BD's chain solicits guest feedback with electronic comment cards

Nation's Restaurant News, May 8, 2006 by Julie Ritzer Ross

Seeking more feedback from more diners, some operators are replacing paper comment cards and other traditional customer survey methods with automated systems designed to elicit patrons' opinions before they exit the restaurant.

Ferndale, Mich.-based BD's Mongolian Barbecue jumped on this bandwagon last year by implementing The Informant, an electronic comment card, or ECC, system that is part of the Allegiant Loyalty Tools product suite from Long Range Systems Inc. of Dallas.

"This is the kind of data that contributes to increased customer loyalty and sales," said Wayne Wright, BD's regional franchise director.

Other vendors of such ECC technology include In-Touch Survey Systems of Boston, whose product is called the Electronic Clipboard.

Paging technology specialist Jtech Communications, an early developer of ECC systems, no longer offers the devices, as company officials say operators expressed little interest in the tools. Some prior users of the technology have since moved to automated phone or Internet surveying systems, citing cost savings.

However, Long Range Systems said its ECC guest self-service survey device business is growing.

With systems like The Informant, restaurant customers share their opinions via handheld devices that are linked to individual servers or tables by way of special numeric codes. Delivered to diners along with their checks, the devices store collected information until the end of the working day, when they are returned to a docking station/terminal for recharging.
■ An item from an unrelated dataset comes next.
DFT results

According to DFT (LDA), Ga<sub>3</sub>P<sub>2</sub>As in #186 has a calculated largest E<sub>g</sub> near the Fermi energy of 0.850 eV and a calculated electronic gap between occupied and empty levels of 0.850 eV. According to hybrid DFT (HSE06), Cl incorporated on the O sublattice (Cl<sub>O</sub>) (site 2 of 2) in Y<sub>3</sub>VO<sub>6</sub> in #148 (1 in 24) (remark: doubtful) has a calculated largest E<sub>g</sub> near the Fermi energy of 1.512 eV. According to hybrid DFT (HSE06), Zn substituting for B in ScLi$_{3}$B$_{2}$O$_{6}$ in P2$_{1}$/c (1 in 8) has a calculated largest E<sub>g</sub> near the Fermi energy of 4.809 eV, a calculated electronic gap between occupied and empty levels of 1.767 eV, a total magnetization of the cell of 1 μ_B and a largest on-site spin moment of 0.485 μ_B. When CdGeP2 (I-42d) is measured, the band gap is 1.72 eV (chalcopyrite). According to PBEsol0, chalcopyrite CdGeP2 in I-42d has a calculated largest E<sub>g</sub> near the Fermi energy of 2.216 eV and a calculated electronic gap between occupied and empty levels of 2.216 eV. At the hybrid DFT (HSE06) level, SrYBS4 in P21/m shows a calculated largest E<sub>g</sub> near the Fermi energy of 2.625 eV and a calculated electronic gap between occupied and empty levels of 2.625 eV. At the DFT-PBEsol level, HgGaAlS<sub>3</sub>Se in #1 shows a calculated largest E<sub>g</sub> near the Fermi energy of 1.554 eV and a calculated electronic gap between occupied and empty levels of 1.554 eV. At the DD-PBE0 level, a neutral P-on-Al antisite (site 2 of 7) in Al7P5As2 in Cm (42-atom cell) shows a calculated largest E<sub>g</sub> near the Fermi energy of 1.211 eV, a total magnetization of the cell of 0.000 μ_B and a largest on-site spin moment of 0.000 μ_B. According to TPSSh, Ga substituting for Al in ScCr2AlS6 in R3 (1 in 4) has a calculated largest E<sub>g</sub> near the Fermi energy of 1.452 eV, a calculated electronic gap between occupied and empty levels of 1.452 eV, a total magnetization of the cell of 24 μ_B and a largest on-site spin moment of 2.999 μ_B. According to DD-r2SCANH, a neutral Sr vacancy in Rb2SrCaAs2 in P-4m2 (24-atom cell) has a calculated largest E<sub>g</sub> near the Fermi energy of 0.883 eV, a calculated electronic gap between occupied and empty levels of 0.000 eV, a total magnetization of the cell of 2 μ_B and a largest on-site spin moment of 0.347 μ_B. According to MS0, Bi substituting for Se (site 2 of 2) in SeO2 in Pmc21 (1 in 8) has a calculated largest E<sub>g</sub> near the Fermi energy of 2.049 eV and a calculated electronic gap between occupied and empty levels of 1.250 eV. At the hybrid DFT (HSE06) level, YSc<sub>4</sub>AlN<sub>6</sub> in #8 shows a calculated largest E<sub>g</sub> near the Fermi energy of 1.229 eV and a calculated electronic gap between occupied and empty levels of 1.229 eV. At the hybrid DFT (HSE06) level, a neutral vacant N site (Va<sub>N</sub>) (site 1 of 8) in ordered Sc<sub>0.125</sub>In<sub>0.125</sub>Al<sub>0.75</sub>N in #156 (64-atom cell) shows a calculated largest E<sub>g</sub> near the Fermi energy of 2.215 eV, a calculated electronic gap between occupied and empty levels of 0.000 eV and a largest on-site spin moment of 0.039 μ_B. According to DD-RSH-CAM, a neutral He interstitial (He<sub>i</sub>) in BaRhO<sub>6</sub>I in #149 (27-atom cell) has a calculated largest E<sub>g</sub> near the Fermi energy of 4.984 eV and a calculated electronic gap between occupied and empty levels of 4.984 eV. According to hybrid DFT (HSE06), Hg incorporated on the Ag sublattice (Hg<sub>Ag</sub>) (8-fold site) in Ag<sub>2</sub>CuAsO<sub>4</sub> in #1 (1 in 10) (remark: doubtful) has a calculated largest E<sub>g</sub> near the Fermi energy of 1.073 eV. At the TASK level, Pb incorporated on the Al sublattice (Pb<sub>Al</sub>) in Ga<sub>2</sub>AlPAs<sub>2</sub> in #5 (1 in 6) shows a calculated largest E<sub>g</sub> near the Fermi energy of 0.996 eV and a calculated electronic gap between occupied and empty levels of 0.000 eV. According to DFT-PBEsol, S incorporated on the O sublattice (S<sub>O</sub>) (site 8 of 8) in ordered Hf<sub>0.5</sub>Ti<sub>0.5</sub>SiO<sub>4</sub> in #6 (1 in 32) has a calculated largest E<sub>g</sub> near the Fermi energy of 1.948 eV and a calculated electronic gap between occupied and empty levels of 1.948 eV. When undoped AgGaS2 (I-42d) is measured, the band gap is 2.73 eV (direct). At the revTPSS level, Te incorporated on the Ag sublattice (Te<sub>Ag</sub>) in tetragonal AgGaS<sub>2</sub> (25% Te) shows a calculated largest E<sub>g</sub> near the Fermi energy of 0.344 eV and a calculated electronic gap between occupied and empty levels of 0.000 eV. At the DSH level, Si incorporated on the As sublattice (Si<sub>As</sub>) in ScAsO<sub>3</sub> in #160 (1 in 7) shows a calculated largest E<sub>g</sub> near the Fermi energy of 4.196 eV, a calculated electronic gap between occupied and empty levels of 4.196 eV, a total magnetization of the cell of 1 μ_B and a largest on-site spin moment of 0.302 μ_B. Measurements on PtO2 (P-3m1) find a band gap of 1.8 eV (nanostructure, quoted from Jin et al.). At the evGW0@r2SCAN level, Ge incorporated on the Pt sublattice (Ge<sub>Pt</sub>) in CaCl2-type PtO<sub>2</sub> (1 in 8) (remark: doubtful: the step to a band edge, which was taken from another method's bands, may not hold here) shows a calculated largest E<sub>g</sub> near the Fermi energy of 1.760 eV and a calculated electronic gap between occupied and empty levels of 1.760 eV. At the r2SCAN+SOC level, Sn incorporated on the In sublattice (Sn<sub>In</sub>) in YSc<sub>3</sub>In<sub>2</sub>N<sub>6</sub> in #164 (1 in 8) shows a calculated largest E<sub>g</sub> near the Fermi energy of 1.264 eV and a calculated electronic gap between occupied and empty levels of 0.000 eV. According to DFT-PBEsol, Bi incorporated on the Mg sublattice (Bi<sub>Mg</sub>) in Li<sub>2</sub>MgBr<sub>4</sub> in #65 (1 in 8) has a calculated largest E<sub>g</sub> near the Fermi energy of 3.101 eV and a calculated electronic gap between occupied and empty levels of 0.392 eV. According to hybrid DFT (HSE06), Au incorporated on the Ag sublattice (Au<sub>Ag</sub>) (site 2 of 2) in LaAg<sub>5</sub>F<sub>8</sub> in #119 (1 in 10) has a calculated largest E<sub>g</sub> near the Fermi energy of 2.723 eV and a calculated electronic gap between occupied and empty levels of 2.723 eV. At the DD-PBE0 level, F incorporated on the O sublattice (F<sub>O</sub>) (site 5 of 12) in RbHSeO<sub>4</sub> in #1 (8.33% F) (remark: doubtful) shows a calculated largest E<sub>g</sub> near the Fermi energy of 4.598 eV. According to rev-vdW-DF2, I incorporated on the Se sublattice (I<sub>Se</sub>) (site 2 of 2) in Pb<sub>7</sub>S<sub>3</sub>Se<sub>2</sub>Te<sub>2</sub> in #1 (1 in 4) has a calculated largest E<sub>g</sub> near the Fermi energy of 0.292 eV and a calculated electronic gap between occupied and empty levels of 0.000 eV.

With a secure Internet connection, data are uploaded via the terminal to the vendor's password-protected website for compilation into daily reports. The reports are generated overnight and e-mailed to corporate headquarters, area managers and general managers the following morning.

BD's Mongolian Barbecue has 11 company-owned and 15 franchised units, where customers select fresh ingredients for Mongolian stir-fry fare and observe as dishes are cooked on an open grill. The operator had long used a mystery shopper service to monitor its stores but was not satisfied with the scope of information it was able to glean using this method, Wright said.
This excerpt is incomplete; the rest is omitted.